* [WHAT YOU HAVE TO DO]:
According to the text on Databricks Git folders, when are user-level folders automatically created?

CI/CD techniques with Git and Databricks Git folders (Repos)

Learn techniques for using Databricks Git folders in CI/CD workflows. By configuring Databricks Git folders in the workspace, you can use source control for project files in Git repositories and you can integrate them into your data engineering pipelines.

The following figure shows an overview of the techniques and workflow.

Overview of CI/CD techniques for Git folders.

For an overview of CI/CD with Databricks, see What is CI/CD on Databricks?.

Development flow

Databricks Git folders have user-level folders. User-level folders are automatically created when users first clone a remote repository. You can think of Databricks Git folders in user folders as “local checkouts” that are individual for each user and where users make changes to their code.

In your user folder in Databricks Git folders, clone your remote repository. A best practice is to create a new feature branch or select a previously created branch for your work, instead of directly committing and pushing changes to the main branch. You can make changes, commit, and push changes in that branch. When you are ready to merge your code, you can do so in the Git folders UI.

Requirements

This workflow requires that you have already set up your Git integration.

Note

Databricks recommends that each developer works on their own feature branch. For information about how to resolve merge conflicts, see Resolve merge conflicts.

Collaborate in Git folders

The following workflow uses a branch called feature-b that is based on the main branch.

  1. Clone your existing Git repository to your Databricks workspace.

  2. Use the Git folders UI to create a feature branch from the main branch. This example uses a single feature branch feature-b for simplicity. You can create and use multiple feature branches to do your work.

  3. Make your modifications to Databricks notebooks and other files in the repo.

  4. Commit and push your changes to your Git provider.

  5. Contributors can now clone the Git repository into their own user folder.

* [PROVIDED MATERIAL]:
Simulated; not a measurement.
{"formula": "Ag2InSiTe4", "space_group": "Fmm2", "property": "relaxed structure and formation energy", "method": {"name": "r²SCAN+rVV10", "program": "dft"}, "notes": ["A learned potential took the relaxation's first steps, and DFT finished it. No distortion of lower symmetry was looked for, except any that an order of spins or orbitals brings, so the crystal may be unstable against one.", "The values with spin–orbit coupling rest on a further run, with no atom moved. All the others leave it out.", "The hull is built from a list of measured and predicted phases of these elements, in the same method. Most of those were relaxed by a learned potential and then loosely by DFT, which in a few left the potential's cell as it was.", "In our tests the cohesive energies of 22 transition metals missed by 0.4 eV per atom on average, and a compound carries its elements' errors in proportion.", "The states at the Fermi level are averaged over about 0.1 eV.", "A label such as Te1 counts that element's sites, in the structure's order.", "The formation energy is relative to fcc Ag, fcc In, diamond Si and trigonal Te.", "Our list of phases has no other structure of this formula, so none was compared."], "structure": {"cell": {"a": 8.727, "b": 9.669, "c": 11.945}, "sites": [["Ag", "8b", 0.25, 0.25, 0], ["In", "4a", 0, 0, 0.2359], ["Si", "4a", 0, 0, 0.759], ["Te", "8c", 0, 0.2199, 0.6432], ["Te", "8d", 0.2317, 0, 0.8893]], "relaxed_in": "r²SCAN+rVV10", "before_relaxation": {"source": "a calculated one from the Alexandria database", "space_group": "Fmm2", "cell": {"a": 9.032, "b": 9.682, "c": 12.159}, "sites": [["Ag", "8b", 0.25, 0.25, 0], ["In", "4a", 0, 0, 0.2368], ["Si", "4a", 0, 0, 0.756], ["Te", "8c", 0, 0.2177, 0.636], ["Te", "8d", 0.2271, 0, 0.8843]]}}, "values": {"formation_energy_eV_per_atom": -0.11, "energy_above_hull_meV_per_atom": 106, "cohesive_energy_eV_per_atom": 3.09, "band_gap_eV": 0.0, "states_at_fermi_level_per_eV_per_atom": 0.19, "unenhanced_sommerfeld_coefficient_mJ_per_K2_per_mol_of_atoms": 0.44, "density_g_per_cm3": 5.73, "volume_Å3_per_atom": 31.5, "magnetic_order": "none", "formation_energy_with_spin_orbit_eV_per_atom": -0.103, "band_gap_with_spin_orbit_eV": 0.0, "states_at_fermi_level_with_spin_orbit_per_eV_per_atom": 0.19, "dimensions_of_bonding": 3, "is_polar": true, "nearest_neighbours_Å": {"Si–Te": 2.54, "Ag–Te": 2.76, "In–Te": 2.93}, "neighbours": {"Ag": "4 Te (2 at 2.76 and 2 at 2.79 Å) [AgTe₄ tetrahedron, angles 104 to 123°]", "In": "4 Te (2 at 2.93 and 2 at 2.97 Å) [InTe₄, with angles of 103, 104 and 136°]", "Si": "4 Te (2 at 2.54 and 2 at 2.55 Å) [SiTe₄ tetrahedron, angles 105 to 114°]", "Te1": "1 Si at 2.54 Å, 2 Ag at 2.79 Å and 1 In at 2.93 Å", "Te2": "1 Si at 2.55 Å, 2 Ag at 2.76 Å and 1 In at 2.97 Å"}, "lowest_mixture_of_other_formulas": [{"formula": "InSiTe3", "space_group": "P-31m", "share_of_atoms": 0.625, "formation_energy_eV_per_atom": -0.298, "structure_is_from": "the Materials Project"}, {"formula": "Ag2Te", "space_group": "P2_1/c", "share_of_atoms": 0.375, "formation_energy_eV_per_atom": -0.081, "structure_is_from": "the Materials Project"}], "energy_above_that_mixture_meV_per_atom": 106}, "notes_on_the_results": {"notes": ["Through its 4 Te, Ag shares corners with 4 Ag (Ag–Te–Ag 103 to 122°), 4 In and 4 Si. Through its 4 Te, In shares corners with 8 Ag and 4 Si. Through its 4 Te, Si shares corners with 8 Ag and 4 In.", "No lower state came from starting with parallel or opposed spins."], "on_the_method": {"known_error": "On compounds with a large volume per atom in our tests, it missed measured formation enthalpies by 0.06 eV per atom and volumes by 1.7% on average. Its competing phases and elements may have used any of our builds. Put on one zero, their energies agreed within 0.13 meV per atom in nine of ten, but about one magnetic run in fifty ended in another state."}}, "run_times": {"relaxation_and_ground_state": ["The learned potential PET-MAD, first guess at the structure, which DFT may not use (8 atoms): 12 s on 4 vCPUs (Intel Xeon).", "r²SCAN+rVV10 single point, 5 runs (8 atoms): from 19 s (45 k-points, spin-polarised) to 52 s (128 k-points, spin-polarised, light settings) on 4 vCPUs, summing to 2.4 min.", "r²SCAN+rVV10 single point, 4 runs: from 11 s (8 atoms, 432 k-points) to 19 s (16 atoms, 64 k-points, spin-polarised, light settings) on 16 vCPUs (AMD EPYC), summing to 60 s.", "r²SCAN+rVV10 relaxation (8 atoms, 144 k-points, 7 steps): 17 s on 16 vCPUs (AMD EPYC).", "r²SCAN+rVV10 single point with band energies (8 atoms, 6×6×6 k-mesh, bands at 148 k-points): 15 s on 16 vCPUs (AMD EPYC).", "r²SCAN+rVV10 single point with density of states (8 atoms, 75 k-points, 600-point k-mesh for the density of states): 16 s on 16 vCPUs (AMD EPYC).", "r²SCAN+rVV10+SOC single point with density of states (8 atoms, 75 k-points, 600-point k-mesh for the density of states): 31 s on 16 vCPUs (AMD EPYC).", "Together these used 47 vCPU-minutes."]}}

* [ANSWER FOR THIS EXERCISE]:
When users first clone a remote repository.